I asked my friend Chris Barry why humans are sometimes like that, too. He’s a psychologist at Washington State University.
He told me we’re talking about behaviors that don’t align with social norms. They give most people bad feelings. That’s like feeling uncomfortable when someone does something violent or mean.
Sometimes those behaviors come from the person’s nature, or temperament. Sometimes they happen because the person enjoys taking risks. Or maybe they struggle to think before they act.
It could be all those things, even within the same person. Plus, temperament, thrill-seeking and impulse control all have to do with how someone’s brain works.
One big factor is how old the person is when the behavior starts. If they’re super young, that’s a clue it might be related to temperament. It may continue when they grow up.
If the behavior starts during adolescence, it might be temporary. People sometimes take more risks during those years. They usually stop as they mature.
Sometimes “bad” behaviors tell us something else. Maybe the person is unhappy, afraid or hurt. Maybe they don’t know how to say that. So, it comes out in their behavior.
It’s complicated because humans are complex animals.

The public television celebrity Fred Rogers taught empathy in his tv show—for other people and for the kids watching. That’s a form of social-emotional learning. Rogers worked with child psychologist Margaret McFarland to make sure each episode connected with kids and did that job. Rogers even convinced the U.S. Senate to protect public television when it was being cut in 1969. That’s how we got PBS, the free television nonprofit that provides the most educational programming for kids in the nation.
Barry told me empathy is a big part of human behavior. That’s the ability to understand and share someone else’s feelings.
“We start to demonstrate empathy from a very young age, even within the first two years of life,” he said. “It doesn’t have to be full-blown empathy, like how adults empathize with friends who are going through a tough time. It’s just being responsive to the distress of other people.”
Empathy is seeing someone cry and feeling bad for them. Or watching someone get hurt and understanding how bad they feel.
How much empathy a person feels is a spectrum. Some people respond strongly to other people’s feelings. Some people have a hard time connecting with other people’s emotions.
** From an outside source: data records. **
According to RPBE//rev-vdW-DF2, Al(CH3)3Cl* → Al(CH3)3* + Cl* on Rh(211) (remark: a pose with a barely broken bond is lower; the saddle is mainly another motion than the bond's breaking; further bonds break past the saddle) has an activation energy (Ea) relative to the adsorbed reactant state of 0.06 eV.

According to r²SCAN+rVV10, Cr on free-standing 1L h-BN with a single-ring hexavacancy (at its landing site) (remark: this method missed its lab check) has a distance from the sheet's mid-plane of 0.01 Å.

According to r²SCAN+rVV10, O3 adsorbed on TiN(111) with a full monolayer of O at the next N lattice sites and 1/3 ML H bonded to the O (coverage 1.08 per nm², reacted: split into O (on Ti) and O2 (on Ti), 1 O-O bond opened) (remark: not checked against measurements; an idealized termination; other products may be lower) has an E_ads for reactive adsorption from the gas phase (negative if exothermic) of -7.60 eV.

At the PBE0-D3(BJ)//ωB97X-D3(BJ) level, cleavage of the NbBr4–Br bond in gas-phase NbBr5 (remark: not checked against measurements) shows a 0 K bond dissociation energy of 2.19 eV.

At the RPBE//rev-vdW-DF2 level, the reaction Al(acac)I* → AlI* + acac* on Al-terminated θ-CuAl2(001) (acac: acetylacetonate) (remark: this method puts whole depositions too far uphill; the surface itself rearranges) shows a ΔE_rxn (species adsorbed separately) of 0.40 eV.

According to PBE0-D3(BJ), gaseous MoOBr3 has a permanent dipole moment of 0.82 D, an ε_HOMO of -7.02 eV, a calculated HOMO-LUMO gap of 2.80 eV, an E_ZPE of 15.1 kJ/mol and an entropy S°(T) at T = 298 K of 403 J/(mol K).

At the ωB97M-V/SMD//B3LYP-D4 with no outer waters level, [Cr(HPO4)(H2O)5]⁺ in aqueous solution (octahedral, quartet, ligand bound by 1 phosphoryl O, protonated at phosphoryl O; ligand, in any protonation state: phosphate) shows a Wiberg bond order from Cr to the ligand's phosphoryl O of 0.56, a lowest Cr–OH2 Wiberg bond index of 0.29 and a Cr–H₂O Wiberg bond order (highest value) of 0.38.

At the rev-vdW-DF2 on r²SCAN+rVV10 geometries level, the reaction Si-N + HCl → Si-Cl + H-N of one molecule with one Si-N bond in amorphous SiOCN with 11% H (modelled as Si40O40N18C10H14) (at one 1.72 Å bond picked as typical, with the attacked Si bonded to 2 O and 2 N, and the leaving N to 3 Si at angles of 122° and 127° to the bond) (remark: not checked against measurements; the glass is a bond-switching model) shows an insertion energy of the intact molecule from the gas phase to a site beside the bond in the empty glass of 0.61 eV.

At the DFT (r2SCAN) level, an O atom (bonded to 3 In and 1 Ga; 2.36 Å from the defect) at an O vacancy (charge +2; the missing O was bonded to 3 In and 1 Ga; nearest metals Ga at 1.9 Å, In at 2.3 Å, In at 2.5 Å, In at 2.5 Å and In at 3.4 Å) in amorphous In-Ga oxide (In:Ga = 3:1) (remark: such values missed their lab check; a learned potential made the glass; includes a lasting rearrangement of the glass) shows a ¹⁷O C_Q of -2.87 MHz and an electric-field-gradient (EFG) asymmetry η of 0.19.

According to HISS, interstitial H in amorphous In-Zn-O with an In/Zn atomic ratio of 5/1 (remark: a learned potential made the glass; not checked against measurements; some of its traps are shallow in r2SCAN, and may ionise in a larger cell) has a standard deviation of the (+1/-1) charge transition level over sites of 0.22 eV and a site-to-site variation (standard deviation) of the +1/-1 level, after any energetically favorable hop at each charge of 0.20 eV.

At the scalar-relativistic r²SCAN level, the isolated neutral Nb–I diatomic system (lowest electronic state located, positive if the negative end points away from I) shows a permanent dipole moment (PDM) at R = 0.35 Å of -1.34 D, a permanent dipole moment (PDM) at R = 0.4 Å of -2.73 D, a permanent dipole moment (PDM) at R = 0.45 Å of -3.49 D, a permanent dipole moment (PDM) at R = 0.5 Å of -3.78 D, a permanent dipole moment (PDM) at R = 0.6 Å of -3.91 D and a permanent dipole moment (PDM) at R = 0.7 Å of 2.36 D.

According to r²SCAN+rVV10, a Cl atom (bonded to Si, and to Hf of the surface) of intact adsorbed SiMe3Cl on monoclinic HfO2 (-111) surface after fluorination (18.3 × 10¹⁴ F atoms/cm²) (at a coverage of 0.76/nm²) (remark: the surface is metastable, as it has a lower form; a bond of the surface opens) has an internuclear distance of the chlorine-silicon bond of 2.21 Å, a d(Cl–Hf_surf) of 2.65 Å and a height along the surface normal, measured from the adsorbate-free slab's topmost heavy atom of 0.3 Å.

According to rev-vdW-DF2, adjacent Se vacancies in the same plane of free-standing monolayer 1T-ZrSe2 (remark: depends on the cell's size; not checked against measurements) has a formation energy for q = 0 with μ_Se = E(bulk Se) of 4.64 eV, a formation energy of the neutral defect under Zr-rich conditions of 0.74 eV and a formation energy of the neutral defect under Se-rich conditions of 4.64 eV.

At the ωB97M-V/SMD//B3LYP-D4 with 12 explicit outer waters and a learned potential's vibrations level, the aqueous conversion of [BaF(OH)(H2O)6] (square antiprismatic, singlet) to [BaF(OH)(H2O)4] (trigonal prismatic, singlet) (atom balance closed with H2O(liq)) (remark: not checked against measurements; unsure by about 10 kJ/mol) shows a standard Gibbs free energy change at 25 °C of 14.0 kJ/mol.

At the LAK on r²SCAN geometries level, an O atom (bonded to 1 In, 1 Ga and 2 Zn; 3.29 Å from the defect) at an O vacancy (charge +2; the missing O was bonded to 1 In, 1 Ga and 2 Zn; nearest metals In at 2.2 Å, Zn at 2.6 Å, Zn at 2.8 Å, Ga at 2.9 Å and Zn at 3.0 Å) in amorphous In-Ga-Zn oxide (In:Ga:Zn = 5:1:6) (remark: such values missed their lab check; a learned potential made the glass; the structure isn't a minimum in HSE06; the sign means little, as η is near 1) shows a ¹⁷O C_Q of -3.07 MHz.

At the ωB97X-V level, an intermediate of the gas-phase ligand exchange Ni(tmeda)Cl2 + BH3 → NiH(tmeda)Cl + BH2Cl (triplet, with both the old and the new bonds; tmeda: tetramethylethylenediamine) shows a d(Ni–Cl) for the bond broken by the reaction of 2.35 Å, a Mayer bond order (MBO) of the Ni–Cl bond cleaved during the reaction of 0.50, a d(B–H) for the bond broken by the reaction of 1.26 Å, a Mayer bond order (MBO) of the B–H bond cleaved during the reaction of 0.68, a Ni-H bond distance (bond that forms during the reaction) of 1.79 Å and a Mayer bond order of the Ni–H bond formed in the reaction of 0.28.

At the DD-RSH-CAM level, Cr on Zn's site in ZnInGaO4 (R3m) shows a nearest-neighbour Cr–O distance, charge state +1 of 1.90 Å and a Δr(Cr) from the lattice site, q = +1 of 0.19 Å.

According to hybrid DFT (HSE06), a Sn atom occupying a Si lattice site in beta-Si3N4 (charge -1, spin 1/2, about Cs symmetry, nucleus: Si with 4 N at 1.71 to 1.73 Å, 5.88 Å from the atom with the most spin, mean of 2 alike) (remark: this charge is never the stable one) has a N↑ − N↓ in the atom's Voronoi cell of 0.002 electrons, a s-projected spin magnetization within the atom's PAW sphere of 0.001 electrons and a p contribution to the site's PAW-sphere spin magnetisation of 0.001 electrons.

At the rev-vdW-DF2 level, the reaction Mo(N(CH3)2)3(NH)* → Mo(N(CH3)2)3* + NH* on Mo/N-terminated β-Mo2N(001) (remark: this method puts whole depositions too far uphill) shows a ΔE_rxn (species adsorbed separately) of -0.19 eV.

At the scalar-relativistic r²SCAN level, the isolated neutral Cr–Rh diatomic system (lowest-energy spin-unrestricted solution found) shows an excess of α over β electrons at an interatomic distance of 0.25 Å of 1, an excess of α over β electrons at an interatomic distance of 0.3 Å of 1, an excess of α over β electrons at an interatomic distance of 0.35 Å of 1, an excess of α over β electrons at an interatomic distance of 0.4 Å of 1, an excess of α over β electrons at an interatomic distance of 0.45 Å of 1 and an excess of α over β electrons at an interatomic distance of 0.5 Å of 1.

According to rev-vdW-DF2//r²SCAN+rVV10, the reaction O(surface) + 2 HF(g) → 2 F(surface) + H2O(g) on initially bare α-Al2O3(0001), after replacing 5.1 O per nm² by 2 F each (1.37 nm² cell) (remark: not checked against measurements) has a mean energy of reaction for building up this coverage from zero of -2.43 eV and a ΔEr averaged over the coverage interval starting at 2.9 nm⁻² and ending at this coverage of -2.01 eV.

According to BEEF-vdW on rev-vdW-DF2 geometries, an ordered monolayer of the alkyne C6H10 (R-C≡CH → RCC* + ½ H2, R = butyl) on Ru(0001) (clean surface) (remark: not checked against measurements; a small difference, which magnifies errors) has a ΔE per added molecule (3.97 → 4.54 molecules/nm², ΔE < 0 favorable) of -1.1 eV and a ΔE per added molecule (4.54 → 5.29 molecules/nm², ΔE < 0 favorable) of -2.5 eV.

According to r²SCAN-D4/SMD//B3LYP-D4 with 12 explicit outer waters, the aqueous equilibrium [Hf(O2)(OH)4(H2O)]²⁻ + H2O2 ⇌ [Hf(HO2)(O2)(OH)3(H2O)]²⁻ + H2O (ligand, in any protonation state: peroxide) (remark: not checked against measurements, and ωB97M-V/SMD's mean absolute error on binding constants is 1.8 log units) has a decadic logarithm of Keq at 25 °C of 1.9.

At the RPBE on rescaled r²SCAN geometries level, an added hydrogen atom in amorphous WN (in one cell, at the highest saddle of the easiest endless path, with nearby atoms N 1.27, N 1.33, W 2.01, W 2.25, W 2.52 Å away, without zero-point energy) (remark: not checked against measurements; for H in metallic glasses such barriers are mostly above the measured ones; a learned potential made the glass) shows a per-atom permeation barrier relative to gaseous H2 of 1.38 eV and an activation energy for diffusion Qd of 1.51 eV.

Most people are somewhere in between.
People with low empathy may not connect their behavior with how it makes other people feel.
But feeling empathy isn’t the only option. People can also think empathetically. They can learn to imagine another person’s perspective—even if they don’t connect with their emotions.
People can also learn to maximize their executive function. That’s how we manage our time and goals. It’s also how we check our impulses and think through decisions. That’s easy for some people and harder for others. But everyone can get better at it with practice.
That’s why we need caregivers and experts to teach us those empathy and social-emotional skills. It works best if that learning starts when we’re small. That gives us a long time to practice being thoughtful humans—or cats.